Provincia Ecclica di Goa e Vicariati Aplici nel Dekkan.

Rome: Tipografia della Reverenda Camera Apolostica, 1858.


This pair of extremely rare, excellent maps respectively showcases both Northern and Southern India, and details the ecclesiastical divisions of the Roman Catholic Church on the subcontinent.  The large-format, finely engraved and beautifully coloured works were prepared by Girolamo Petri, a lawyer who served as a senior official within the Vatican’s State Secretariat, the arm of the Holy See responsible for managing its relationships with foreign powers.  The map appeared within Petri’s monumental atlas of the Church’s worldwide ecclesiastical divisions, L’Orbe Cattolico ossia Atlante Geografico Storico Ecclesiastico Opera del Commendatore Girolamo Petri Officiale minutante della segreteria di Stato (Rome, 3 vols., 1858-9).  Petri was commissioned by the Pope Pius XI (reigned 1846-78), the longest ever reigning pontiff, to create this magnificent atlas during at time when the Church was under siege within Europe, but, conversely, while it had major ambitions for expansion overseas, particularity in Asia and Africa.  The uncommonly beautiful atlas was published in only a very small number of examples for the exclusive use of Cardinals and high-ranking administrators, accounting for the great rarity of its maps today.

 

From 1557 to the 20th Century, all Roman Catholic operations in India were under the oversight of the ecclesiastical Province of Goa.  The present maps show the various suffragen dioceses, which are each distinguished by their own bright colours, marking their seats, as well as other major towns.  While key geographical features are expressed throughout, the maps are otherwise intentionally rather sparing of detail, so as not to visually detract from their purpose, which is the show the ecclesiastical divisions.

 

The first map, depicting Northern India, shows the region divided into four dioceses, all subject to the Archbishop of Goa, namely: Agra (embracing most of modern Northwestern India and Pakistan), Patna (roughly Bihar, Nepal and Sikkim), Calcutta (roughly Orissa and modern West Bengal) and ‘Dakka’ [Dhaka] (encompassing modern Bangladesh and Assam).

 

The second map, of Southern India, depicts a region that possesses an ancient and sophisticated history of Roman Catholicism.  It features Goa, the epicenter of the Church in India, as well as the divisions of 13 dioceses across the region, namely: Bombay (Mumbai / encompassing modern Gujarat and parts of Maharashtra); Pouna (Poona / parts of southwestern Maharashtra); Goa (tightly focused on the eponymous Portuguese enclave); Mangalore (modern coastal Karnataka); Mysore (the interior of Karnataka, consistent with the Princely State of Mysore); Coimbatour (Coimbatore / modern southern Karnataka, western Tamil Nadu); Cochin (Kochi / modern northern Kerala); Quilon (Kollam / southern Kerala); Madura (modern southern Tamil Nadu); Pondicherry (the French enclave, plus modern central Tamil Nadu); Madras (Chennai / northern Tamil Nadu and southern Andhra Pradesh); Hyderabad (modern Telangana); and Vizagapatam (Visakhapatnam / northern Andhra Pradesh, southern Orissa, eastern Maharashtra, parts of Madhya Pradesh).  Additionally the map depicts Ceylon (Sri Lanka), with its two Roman Catholic dioceses, Colombo and Jaffnapatnam (Jaffna); and additionally features a large inset, in the lower-left corner, detailing Gujarat.

 

A Brief History of Roman Catholicism in India

 

While Roman Catholics have never accounted for more than 1.5% of India’s population, the Church’s influence on the Subcontinent has often been far greater than this statistic would suggest.  Indeed, Christianity has a long history in India.  St.
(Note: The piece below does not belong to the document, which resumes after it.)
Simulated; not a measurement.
{"formula": "YRh2Ga", "space_group": "R-3m", "property": "electric field gradients and quadrupole couplings", "method": {"name": "r²SCAN", "program": "dft", "known_error": "In our tests on 74 crystals, 83 quadrupole couplings of various elements lay typically 10% from the measured ones, and within 25% four times in five, though small ones can be far off."}, "notes": ["The gradients are for atoms at rest. Vzz is the tensor's principal value of largest size. A coupling is the size of eQVzz/h, for the isotope's tabulated quadrupole moment Q (Stone, IAEA, INDC(NDS)-0833, 2021). A site's number counts its element's sites in the structure's order."], "caution": "Some of these results are doubtful; see the notes after them.", "values": {"sites": {"Y1": {"Vzz_1e21_V_per_m2": 5.79, "asymmetry": 0.0}, "Y2": {"Vzz_1e21_V_per_m2": 2.03, "asymmetry": 0.0}, "Rh": {"Vzz_1e21_V_per_m2": -9.95, "asymmetry": 0.53}, "Ga1": {"Vzz_1e21_V_per_m2": -7.03, "asymmetry": 0.0, "Vzz_axis": "along c", "isotope": "69Ga", "quadrupole_coupling_size_MHz": 29.0, "highest_NQR_line_MHz": 14.5}, "Ga2": {"Vzz_1e21_V_per_m2": -8.69, "asymmetry": 0.0, "Vzz_axis": "along c", "isotope": "69Ga", "quadrupole_coupling_size_MHz": 35.9, "highest_NQR_line_MHz": 18.0}}}, "structure": {"cell": {"a": 5.533, "c": 23.34}, "sites": [["Y", "3a", 0, 0, 0], ["Y", "6c", 0, 0, 0.1404], ["Rh", "18h", 0.1643, 0.8357, 0.2509], ["Ga", "3b", 0, 0, 0.5], ["Ga", "6c", 0, 0, 0.3341]], "relaxed_in": "r²SCAN", "starting_structure": "a calculated one from the Alexandria database"}, "ground_state": {"method": "r²SCAN", "program": "dft", "energy_above_hull_meV_per_atom": 0, "magnetic_order": "none"}, "notes_on_the_results": {"notes": ["By Löwdin's projections, Ga1's p orbital along the axis of Vzz holds 0.84 electrons, and the two across it 0.78 each on average; Ga2's p orbital along the axis of Vzz holds 0.83 electrons, and the two across it 0.72 each on average. These counts move charge from anions to cations, so they compare only between sites with like neighbours, and to about 0.03 electron. In our tests an imbalance of under 0.2 electron followed the gradient poorly.", "At Y1, Y2 and Rh, a coarser mesh of k-points may change the gradient by up to a quarter, or by 0.04 × 10²¹ V/m² where it is small."]}, "run_times": {"this_property": ["r²SCAN single point with electric field gradients (12 atoms, 1,323 k-points): 16 s on 16 vCPUs (AMD EPYC).", "r²SCAN single point with electric field gradients (12 atoms, 500 k-points): 23 s on 4 vCPUs (AMD EPYC).", "r²SCAN single point (12 atoms, 500 k-points): 32 s on 4 vCPUs (AMD EPYC).", "Together these used 7.9 vCPU-minutes."]}}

Thomas the Apostle established the first Christian mission in India near modern Chennai, in 52 AD.  From that time onwards, significant Christian communities were established in what is today Tamil Nadu and Kerala.  While these communities were Syriac Christians (as opposed the Roman Catholics), they eventually came to merge in communion with the Roman Church.  During the Middle Ages several European Christian missionaries visited India, gaining converts to Roman Church.  The Holy See established its first diocese in India, at Quilon (Kollam, Kerala), in 1329.  While Christianity never gained mass appeal in India, it was allowed to survive, as the faith was generally tolerated by local Indian rulers. 

 

The arrival of Vasco da Gama, in 1498, and the subsequent Portuguese presence throughout coastal India greatly augmented the profile of the Church on the subcontinent.  Goa became the capital of the Portugal’s Asian possessions in 1510, and the Portuguese enabled the Church to establish missions across many regions of India. 

 

In 1534, Goa became a diocese, overseeing all Roman Catholic activities in India.  In 1557, Goa was elevated to an archdiocese, overseeing all Church operations between Mozambique and Japan.  For most of the next century, the Archbishop of Goa was one of the most powerful figures in Asia, controlling a vast archipelago of missions, as well as sources of astounding wealth.  That being said, the Church’s influence in Northern India was limited by their (and Portugal’s) complex relationship with the Mughal Empire. 

 

The arrival in India of England and the Netherlands, Protestant colonial powers, beginning in the early 17th Century, removed Portugal’s control over most (but not all) of its possessions in India, severely truncating the presence of the Catholic Church.  That being said, many Roman Catholic communities continued to thrive across the subcontinent, even if they never grew beyond representing a small percentage of the Indian population.  

 

From the mid-18th Century onwards, as Britain’s East India Company (EIC) progressively gained control over India, Company officials not only tolerated, but often encouraged, the presence of Catholic institutions in their domains, seeing them as a ‘civilizing’ Western influence.  This was in sharp contrast the consistent suppression of the Catholic Church in Metropolitan Britain.  The Archbishop of Goa thus continued to wield significant power on the subcontinent.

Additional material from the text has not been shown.